#### [The problem]
Answer each question using the court opinion below.
(a) On what date was the decision issued?
(b) Who argued the cause for the respondents?
(c) According to the court, which document's property description forms the parties' antecedent agreement on the property to be conveyed?

#### [Passage to read]
Pioneer Resources v. DR Johnson Lumber

Decision Date24 April 2003
Citation187 Or. App. 341,68 P.3d 233
PartiesPIONEER RESOURCES, LLC, an Oregon limited liability company; and Frontier Resources, LLC, an Oregon limited liability company, Respondents, v. D.R. JOHNSON LUMBER COMPANY, an Oregon corporation; Rudio Mtn. Limited Partnership, an Oregon limited partnership, Appellants, and United States National Bank of Oregon, Defendant.
CourtOregon Court of Appeals

Ridgway K. Foley, Jr., Portland, argued the cause for appellants. With him on the briefs was Greene & Markley, P.C.

Gary M. Bullock, Portland, argued the cause for respondents. With him on the brief were Tonya Kowalski and Bullock and Regier, P.C.

Before HASELTON, Presiding Judge, and LINDER and WOLLHEIM, Judges.

HASELTON, P.J.

Defendant D.R. Johnson Lumber Company ("D. R. Johnson") appeals from a judgment in favor of plaintiff Pioneer Resources, LLC ("Pioneer"), that reformed the parties' timber sale contract, ordered defendant to reconvey certain property to plaintiff, and awarded plaintiff damages of approximately $2 million for timber trespass and other losses resulting from defendant's alleged wrongful acquisition of the property.1 Defendant assigns error to the trial court's grant of reformation and award of damages, arguing, inter alia, that the parties' release agreement (Mutual Release) bars plaintiff's claims, and, in the alternative, that plaintiff failed to prove the elements of reformation. As discussed below, we conclude that the parties' mutual Mutual Release does not bar relief. We further conclude that the parties' antecedent agreement with respect to the property to be conveyed is the property description of the "Timberland Sale Term Sheet." Finally, we conclude that plaintiff proved all elements of reformation—and, particularly, that plaintiff's failure to review certain documents pertaining to the underlying transactions was not grossly negligent. Consequently, we affirm.

#### [Material provided]
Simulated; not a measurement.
{"formula": "RbAgHgCl4", "space_group": "P2_1/m", "property": "electric field gradients and quadrupole couplings", "method": {"name": "r²SCAN+rVV10", "program": "dft", "known_error": "In our tests on 74 crystals, 83 quadrupole couplings of various elements lay typically 10% from the measured ones, and within 25% four times in five, though small ones can be far off."}, "notes": ["The gradients are for atoms at rest. Vzz is the tensor's principal value of largest size. A coupling is the size of eQVzz/h, for the isotope's tabulated quadrupole moment Q (Stone, IAEA, INDC(NDS)-0833, 2021). A site's number counts its element's sites in the structure's order. The gradients are calculated with harder PAW data than usual, which can change the gradients at elements other than Hg by about a tenth.", "Spin–orbit coupling is left out, which can move the gradients at and beside Hg. In our tests it moved some heavy elements' by next to nothing, and Bi's in Bi₂Se₃ by over half.", "The remaining notes are on the crystal's structure and ground state.", "r²SCAN+rVV10 puts Cu's and Ag's filled d levels too high, so such a compound's gap is typically 1 to 2 eV too narrow, and can close."], "structure": {"cell": {"a": 6.247, "b": 7.142, "c": 8.868, "beta": 101.77}, "sites": [["Rb", "2e", 0.2143, 0.25, 0.0483], ["Ag", "2e", 0.1083, 0.25, 0.5002], ["Hg", "2e", 0.7233, 0.25, 0.6621], ["Cl", "2e", 0.4883, 0.25, 0.411], ["Cl", "2e", 0.6682, 0.25, 0.9271], ["Cl", "4f", 0.0526, 0.0023, 0.7182]], "relaxed_in": "r²SCAN+rVV10", "starting_structure": "a calculated one from the Alexandria database"}, "values": {"sites": {"Rb": {"Vzz_1e21_V_per_m2": -2.47, "asymmetry": 0.55, "isotope": "87Rb", "quadrupole_coupling_size_MHz": 7.97, "highest_NQR_line_MHz": 4.18}, "Ag": {"Vzz_1e21_V_per_m2": 6.6, "asymmetry": 0.23}, "Cl1": {"Vzz_1e21_V_per_m2": 17.2, "asymmetry": 0.38, "isotope": "35Cl", "quadrupole_coupling_size_MHz": 33.9, "highest_NQR_line_MHz": 17.3}, "Cl2": {"Vzz_1e21_V_per_m2": 16.0, "asymmetry": 0.08, "isotope": "35Cl", "quadrupole_coupling_size_MHz": 31.7, "highest_NQR_line_MHz": 15.8}, "Cl3": {"Vzz_1e21_V_per_m2": 5.3, "asymmetry": 0.24, "isotope": "35Cl", "quadrupole_coupling_size_MHz": 10.5, "highest_NQR_line_MHz": 5.29}}}, "ground_state": {"method": "r²SCAN+rVV10", "program": "dft", "energy_above_hull_meV_per_atom": 57, "magnetic_order": "none"}, "run_times": {"this_property": ["r²SCAN+rVV10 single point with electric field gradients (14 atoms, 112 k-points, 800 eV cutoff): 59 s on 16 vCPUs (Intel Xeon)."]}}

#### [Expected output]
(a) 24 April 2003
(b) Gary M. Bullock, of Portland
(c) The "Timberland Sale Term Sheet"